Despite the market’s recovery from last week’s global downturn, BMO Capital Markets advises investors to consider certain stocks to safeguard against future uncertainties. This month has seen significant market fluctuations, but encouraging economic indicators have helped regain last week’s losses. Following the release of July’s consumer price index report on Wednesday, which indicated the slowest inflation rate since March 2021, all three major indexes saw slight gains. This followed a day after unexpectedly low wholesale inflation data also boosted stocks. BMO Capital Markets remains optimistic about U.S. stocks, projecting an S&P 500 target of 5,600 for 2024, with a bullish scenario of 6,000. However, they caution that investors should brace for increased volatility as they assess the economic outlook and the Federal Reserve’s policy responses. The CBOE Volatility Index, a key measure of market anxiety, has shown significant fluctuations, dropping below 18 on Wednesday, its lowest since August 1, but spiking above 65 during the August 5 sell-off.

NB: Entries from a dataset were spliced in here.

Relaxed structures: LiNbO2

Hydrostatic pressure was applied to LiNbO2. The atoms and the lattice relaxed at each pressure.

LiNbO2 (P63/mmc), relaxed in PBE+SOC (our DFT code):
{"group": "P6_3/mmc", "cell": {"a": 2.92, "c": 10.532}, "sites": [["Li", "2a", 0, 0, 0], ["Nb", "2d", "1/3", "2/3", 0.75], ["O", "4f", "1/3", "2/3", 0.1238]]}

LiNbO2 (P63/mmc), at 1.5 GPa, relaxed in r2SCAN (our DFT code):
{"group": "P6_3/mmc", "cell": {"a": 2.897, "c": 10.385}, "sites": [["Li", "2a", 0, 0, 0], ["Nb", "2d", "1/3", "2/3", 0.75], ["O", "4f", "1/3", "2/3", 0.1226]]}

LiNbO2 (P63/mmc), at 1.5 GPa, relaxed in LDA (VASP):
{"group": "P6_3/mmc", "cell": {"a": 2.867, "c": 10.188}, "sites": [["Li", "2a", 0, 0, 0], ["Nb", "2d", "1/3", "2/3", 0.75], ["O", "4f", "1/3", "2/3", 0.1217]]}

LiNbO2 (P63/mmc), at 1.5 GPa, relaxed in PBE+SOC (our DFT code):
{"group": "P6_3/mmc", "cell": {"a": 2.913, "c": 10.477}, "sites": [["Li", "2a", 0, 0, 0], ["Nb", "2d", "1/3", "2/3", 0.75], ["O", "4f", "1/3", "2/3", 0.1232]]}

LiNbO2 (P63/mmc), at 3 GPa, relaxed in r2SCAN (our DFT code):
{"group": "P6_3/mmc", "cell": {"a": 2.891, "c": 10.336}, "sites": [["Li", "2a", 0, 0, 0], ["Nb", "2d", "1/3", "2/3", 0.75], ["O", "4f", "1/3", "2/3", 0.1221]]}

LiNbO2 (P63/mmc), at 3 GPa, relaxed in LDA (VASP):
{"group": "P6_3/mmc", "cell": {"a": 2.861, "c": 10.144}, "sites": [["Li", "2a", 0, 0, 0], ["Nb", "2d", "1/3", "2/3", 0.75], ["O", "4f", "1/3", "2/3", 0.1212]]}

LiNbO2 (P63/mmc), at 3 GPa, relaxed in PBE+SOC (our DFT code):
{"group": "P6_3/mmc", "cell": {"a": 2.907, "c": 10.424}, "sites": [["Li", "2a", 0, 0, 0], ["Nb", "2d", "1/3", "2/3", 0.75], ["O", "4f", "1/3", "2/3", 0.1226]]}

LiNbO2 (P63/mmc), at 4.5 GPa, relaxed in r2SCAN (our DFT code):
{"group": "P6_3/mmc", "cell": {"a": 2.885, "c": 10.29}, "sites": [["Li", "2a", 0, 0, 0], ["Nb", "2d", "1/3", "2/3", 0.75], ["O", "4f", "1/3", "2/3", 0.1215]]}

LiNbO2 (P63/mmc), at 4.5 GPa, relaxed in LDA (VASP):
{"group": "P6_3/mmc", "cell": {"a": 2.855, "c": 10.1}, "sites": [["Li", "2a", 0, 0, 0], ["Nb", "2d", "1/3", "2/3", 0.75], ["O", "4f", "1/3", "2/3", 0.1207]]}

LiNbO2 (P63/mmc), at 4.5 GPa, relaxed in PBE+SOC (our DFT code):
{"group": "P6_3/mmc", "cell": {"a": 2.9, "c": 10.376}, "sites": [["Li", "2a", 0, 0, 0], ["Nb", "2d", "1/3", "2/3", 0.75], ["O", "4f", "1/3", "2/3", 0.1221]]}

Relaxed structures from a DFT study of a free-standing 1.13 nm thick (111) film of PtAl (P213); 16 atomic layers, unlike faces with the top one Pt-terminated and cut 0.87 Å above the next Al layer

They can include metastable forms, forms that only their symmetry keeps from distorting, and reference structures, such as a clean host or a free molecule. Many lattices were held, and may come from another functional.

A film (16 Al and 16 Pt atoms), relaxed in PBEsol:
32
Lattice="6.8977 0 0 3.4488 5.9736 0 0 0 26.1" pbc="T T F"
Al 0 0 7.74
Pt 6.258 2.389 8.491
Pt 8.598 4.225 8.491
Pt 5.837 5.333 8.491
Al 4.531 0.634 9.161
Al 1.732 1.732 9.161
Al 4.083 3.607 9.161
Pt 0 0 10.276
Al 6.898 3.982 10.371
Pt 2.802 0.406 11.199
Pt 5.145 2.224 11.199
Pt 2.4 3.343 11.199
Al 7.559 1.641 12.101
Al 4.539 4.581 12.101
Al 8.595 5.726 12.101
Pt 6.898 3.982 12.964
Al 3.449 1.991 13.167
Pt 1.73 0.248 14.009
Pt 5.818 1.374 14.009
Pt 2.799 4.351 14.009
Al 7.957 2.62 14.921
Al 5.188 3.746 14.921
Al 7.548 5.581 14.921
Pt 3.449 1.991 15.769
Al 0 0 15.881
Pt 6.177 2.443 16.866
Pt 8.591 4.128 16.866
Pt 5.925 5.376 16.866
Al 4.584 0.558 17.687
Al 1.64 1.725 17.687
Al 4.123 3.691 17.687
Pt 0 0 18.254

A film (16 Al and 16 Pt atoms), relaxed in r2SCAN:
32
Lattice="6.8977 0 0 3.4488 5.9736 0 0 0 26.1" pbc="T T F"
Al 0 0 7.749
Pt 6.248 2.381 8.463
Pt 8.609 4.221 8.463
Pt 5.836 5.345 8.463
Al 4.537 0.626 9.157
Al 1.722 1.731 9.157
Al 4.087 3.616 9.157
Pt 0 0 10.291
Al 6.898 3.982 10.348
Pt 2.815 0.399 11.194
Pt 5.145 2.239 11.194
Pt 2.386 3.336 11.194
Al 7.559 1.64 12.104
Al 4.539 4.58 12.104
Al 8.595 5.726 12.104
Pt 6.898 3.982 12.964
Al 3.449 1.991 13.168
Pt 1.728 0.257 14.012
Pt 5.811 1.368 14.012
Pt 2.807 4.349 14.012
Al 7.953 2.624 14.926
Al 5.193 3.747 14.926
Al 7.546 5.576 14.926
Pt 3.449 1.991 15.781
Al 0 0 15.899
Pt 6.172 2.44 16.876
Pt 8.596 4.125 16.876
Pt 5.925 5.381 16.876
Al 4.592 0.551 17.684
Al 1.631 1.721 17.684
Al 4.124 3.701 17.684
Pt 0 0 18.281

Relaxed structures: InAu3O2

Films of InAu3O2 with (0001) faces were cut to different thicknesses. Each has the bulk's composition, and bare surfaces. Indices refer to the conventional cell of the ordered crystal (R-3m). The in-plane lattice was held at the bulk's, and all atoms relaxed.

InAu3O2 (R-3m), relaxed in PBEsol (VASP):
{"group": "R-3m", "cell": {"a": 6.248, "c": 10.054}, "sites": [["Au", "9e", 0, 0.5, 0], ["In", "3a", 0, 0, 0], ["O", "6c", 0, 0, 0.2406]]}

The (0001) surface of InAu3O2 (R-3m), 6.8 Å film, relaxed in PBEsol (VASP):
12
Lattice="6.248 0 0 -3.124 5.4109 0 0 0 18.3183" pbc="T T F"
O 0 0 6.833
In 3.124 1.804 7.322
Au 0 1.78 7.775
Au -1.583 4.521 7.775
Au 1.583 4.521 7.775
O 0 3.607 8.668
O 3.124 1.804 9.65
Au 1.541 0.89 10.544
Au 4.707 0.89 10.544
Au 3.124 3.631 10.544
In 0 3.607 10.997
O 0 0 11.486

The (0001) surface of InAu3O2 (R-3m), 10.1 Å film, relaxed in PBEsol (VASP):
18
Lattice="6.248 0 0 -3.124 5.4109 0 0 0 21.6951" pbc="T T F"
O 0 0 6.663
In 3.124 1.804 7.542
Au 0 1.78 7.599
Au -1.583 4.521 7.599
Au 1.583 4.521 7.599
O 0 3.607 8.48
O 3.124 1.804 9.897
Au 1.562 0.902 10.848
Au 4.686 0.902 10.848
In 0 3.607 10.848
Au 3.124 3.607 10.848
O 0 0 11.798
O 0 3.607 13.215
Au 3.124 0.024 14.097
Au 1.583 2.694 14.097
Au 4.665 2.694 14.097
In 0 0 14.153
O 3.124 1.804 15.032

The (0001) surface of InAu3O2 (R-3m), 13.5 Å film, relaxed in PBEsol (VASP):
24
Lattice="6.248 0 0 -3.124 5.4109 0 0 0 25.0719" pbc="T T F"
O 0 0 6.814
In 3.124 1.804 7.381
Au 0 1.78 7.751
Au -1.583 4.521 7.751
Au 1.583 4.521 7.751
O 0 3.607 8.631
O 3.124 1.804 9.722
Au 1.555 0.898 10.648
Au 4.693 0.898 10.648
Au 3.124 3.616 10.648
In 0 3.607 11.01
O 0 0 11.602
O 0 3.607 13.47
In 0 0 14.062
Au -1.555 2.71 14.424
Au 1.555 2.71 14.424
Au 0 5.403 14.424
O 3.124 1.804 15.35
O 0 0 16.441
Au 0 1.828 17.32
Au -1.541 4.497 17.32
Au 1.541 4.497 17.32
In 3.124 1.804 17.69
O 0 3.607 18.257

Relaxed surfaces of SnPd3Au6 (Cmmm)

Miller indices refer to the conventional cell with roughly a = 4.1 Å, b = 20.4 Å, c = 4.0 Å. A slab's termination, or an adsorbate's site, needn't be the most stable one. Unless it was free, the lattice is the bulk crystal's, which may come from another functional.

A (010) slab (12 Au, 6 Pd and 2 Sn atoms), relaxed in r2SCAN+rVV10:
20
Lattice="3.9415 0 0 0 4.1462 0 0 0 32.6146" pbc="T T F"
Au 0 0 7.158
Au 1.971 2.073 7.205
Au 0 2.073 9.179
Pd 1.971 0 9.258
Sn 0 0 11.203
Pd 1.971 2.073 11.208
Pd 1.971 0 13.171
Au 0 2.073 13.243
Au 0 0 15.268
Au 1.971 2.073 15.251
Au 0 2.073 17.347
Au 1.971 0 17.363
Au 0 0 19.372
Pd 1.971 2.073 19.444
Pd 1.971 0 21.407
Sn 0 2.073 21.412
Au 0 0 23.435
Pd 1.971 2.073 23.356
Au 1.971 0 25.409
Au 0 2.073 25.456

A (151) slab (30 Au, 15 Pd and 5 Sn atoms), relaxed in r2SCAN+rVV10:
50
Lattice="5.7207 0 0 -1.7919 12.4584 0 0 0 23.7316" pbc="T T F"
Au -0.029 3.341 7.133
Au 2.846 3.331 7.139
Au 4.225 5.852 7.14
Au 2.73 8.278 7.134
Au 1.411 0.855 7.156
Au 1.368 5.839 7.181
Sn 1.168 10.831 7.151
Pd 4.28 0.82 7.25
Pd -0.131 8.38 7.286
Pd 4.019 10.778 7.261
Au 0.114 1.693 9.514
Au 2.958 1.711 9.527
Au 4.347 4.234 9.536
Au -0.007 6.683 9.531
Pd 1.362 9.186 9.537
Sn 4.219 9.195 9.501
Pd -0.159 11.619 9.489
Au 2.679 11.676 9.54
Au 1.485 4.224 9.552
Pd 2.86 6.771 9.579
Pd 2.866 9.968 11.81
Au 3.148 0.047 11.852
Au 0.287 0.052 11.854
Au 1.649 2.586 11.879
Au 4.51 2.581 11.877
Pd 0.139 5.124 11.922
Au 3.01 5.053 11.87
Sn 1.503 7.546 11.866
Pd 4.363 7.546 11.866
Au -0.005 10.038 11.861
Au 1.839 0.922 14.205
Au 4.682 0.94 14.218
Au 0.326 3.415 14.191
Pd 3.164 3.472 14.242
Pd 1.643 5.906 14.194
Sn 4.507 5.896 14.231
Pd 0.145 8.32 14.153
Au 3.012 8.408 14.201
Au -1.342 10.857 14.195
Au 1.52 10.867 14.18
Pd 3.136 6.712 16.445
Pd 0.517 1.813 16.481
Pd 4.707 4.313 16.471
Au 3.386 1.778 16.575
Sn 1.837 4.261 16.581
Au 0.275 6.813 16.598
Au -1.22 9.239 16.591
Au 1.638 9.252 16.55
Au 3.034 11.75 16.599
Au 0.159 11.761 16.593

A (131) slab (24 Au, 12 Pd and 4 Sn atoms), relaxed in r2SCAN+rVV10:
40
Lattice="5.7207 0 0 1.2131 11.0711 0 0 0 24.3164" pbc="T T F"
Au 0.27 1.391 7.22
Au 3.155 1.373 7.232
Au 2.918 10.095 7.685
Pd 5.8 10.095 7.818
Sn 4.467 7.775 8.197
Pd 1.59 7.76 8.318
Au 5.971 5.385 8.647
Pd 3.132 5.5 8.828
Au 1.75 3.04 9.027
Au 4.605 3.004 9.062
Au 0.45 0.427 9.828
Au 3.287 0.45 9.848
Pd 3.155 9.01 10.353
Au 5.985 9.075 10.41
Sn 1.781 6.686 10.858
Pd 4.66 6.642 10.964
Au 3.305 4.167 11.282
Pd 6.163 4.261 11.28
Au 1.924 1.818 11.837
Au 4.795 1.809 11.856
Au 1.794 10.382 12.46
Au 4.665 10.374 12.479
Pd 6.146 7.93 13.036
Au 3.284 8.024 13.035
Pd 1.929 5.549 13.352
Sn 4.808 5.505 13.458
Au 0.604 3.117 13.906
Pd 3.434 3.182 13.964
Au 2.089 0.67 14.468
Au 4.925 0.693 14.489
Au 1.984 9.187 15.254
Au 4.839 9.151 15.289
Pd 3.457 6.691 15.488
Au 6.338 6.806 15.67
Pd 4.999 4.431 15.999
Sn 2.122 4.416 16.119
Pd 0.789 2.096 16.498
Au 3.671 2.096 16.631
Au 3.434 10.818 17.085
Au 6.319 10.8 17.096

A (110) slab (18 Au, 9 Pd and 3 Sn atoms), relaxed in r2SCAN+rVV10 with the first 12 atoms held:
30
Lattice="3.9415 0 0 0 10.4166 0 0 0 26.0524" pbc="T T F"
Au 1.971 7.687 10.786
Au 0 5.632 11.203
Pd 1.971 3.575 11.621
Sn 0 1.65 12.012
Pd 1.971 10.142 12.403
Au 0 8.085 12.821
Au 1.971 6.03 13.238
Au 0 4.06 13.638
Pd 1.971 2.063 14.044
Au 0 0.066 14.449
Au 1.971 8.512 14.849
Au 0 6.457 15.266
Au 0 4.714 7.274
Pd 1.971 2.706 7.69
Sn 0 0.839 7.965
Pd 1.971 9.4 8.377
Au 0 7.349 8.605
Au 1.971 5.342 9.133
Au 0 3.256 9.632
Pd 1.971 1.237 10.047
Au 0 9.632 10.375
Pd 1.971 4.456 15.657
Sn 0 2.494 16.094
Pd 1.971 0.494 16.405
Au 0 8.718 16.918
Au 1.971 6.762 17.446
Au 0 4.859 17.717
Pd 1.971 2.838 17.928
Au 0 0.866 18.45
Au 1.971 9.357 18.706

BMO has identified high-quality S&P 500 stocks with low earnings per share volatility, substantial cash reserves, and strong return on equity, which tend to perform well during both volatile and strong market periods. Among these stocks is Alphabet, which has seen its shares rise over 15% this year. BMO rates it as outperform, and the tech giant enjoys broad support from Wall Street, with 45 out of 55 analysts recommending a buy or strong buy, according to FactSet. However, Alphabet faces potential challenges, as a Bloomberg News report on Wednesday suggested that the Department of Justice is considering breaking up the company, causing its shares to drop by more than 2%.
Kroger also made BMO’s list, though analysts have mixed opinions about the grocer. Of the 22 analysts covering Kroger, half rate it as a strong buy or buy, 10 recommend holding, and one rates it as underperform. The company has faced criticism for implementing electronic shelf labeling technology, which could facilitate price increases during high demand. Kroger’s shares have declined by over 4% in the past three months but are up more than 15% year-to-date.
Cummins, a high-quality industrial stock, has seen its shares rise by about 25% in 2024. Morgan Stanley recently highlighted it as a top pick, citing potential earnings growth driven by strong demand in the data center sector.